My favorite quote for 2010 is:
“Prediction is very hard, especially about the future.” – Yogi Berra
Let’s take a look at the past year and what happened. My next post will contain my 2011 predictions.
Notable Events During 2010
- The unemployment rate is just below 10%, which is about where it was at the end of 2009. Most of the decrease came from a decline in the Labor Force Participation Rate and Employment Population Ratio. Some new jobs were created but far below the number needed to decrease unemployment down to a reasonable 6% range.
- Consumer spending recovered remarkably well despite no real improvement in unemployment.
- Credit was tight for those at the lower ends of the financial spectrum but was certainly extremely loose for large financial institutions and businesses.
- The stock market continued its climb back up from the 2008 Financial Crisis lows, yet suffered the May-6 Flash Crash. There was plenty of volatility in the trading ranges.
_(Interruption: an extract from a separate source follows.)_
First-principles data

When Mo₂TaO₆ (space group P4₂nm, No. 102) is calculated with r2SCAN+U, the ΔHf is -2.5 eV per atom.
When YRhOsS5 (space group C2/m) is calculated with r2SCAN+rVV10, the ΔHf is -1.0 eV per atom.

- The S&P 500 rose about 12% to 1257.
- Commodity and precious metal prices rose during the year. Gold and silver are at new highs and oil is back to $90 per barrel.
- Real estate prices continued to stabilize across most markets.
- The residential market is of course driven by location. Most lower priced homes already fell dramatically because subprime loans were the first to fail. Now higher priced homes are showing weakness.
- In the commercial market, there was a bifurcation of assets. The best assets actually saw increased prices and rents because investors were chasing yields higher than bonds. The lower-end assets fell because they don’t produce much stabilized income.
- U.S. home mortgage rates fell to multi-generational lows in the mid-4% range. This wasn’t expected originally because it was projected to rise when the Fed ceased buying additional mortgage debt.
- Reappointment of Ben Bernanke as Fed chairman in closest vote ever.
- The Federal government still has a $1 trillion budget deficit. We’ll see if the new, more conservative Congress reins in spending (not too likely). At some point the Federal debt problem will have to be addressed as in Greece.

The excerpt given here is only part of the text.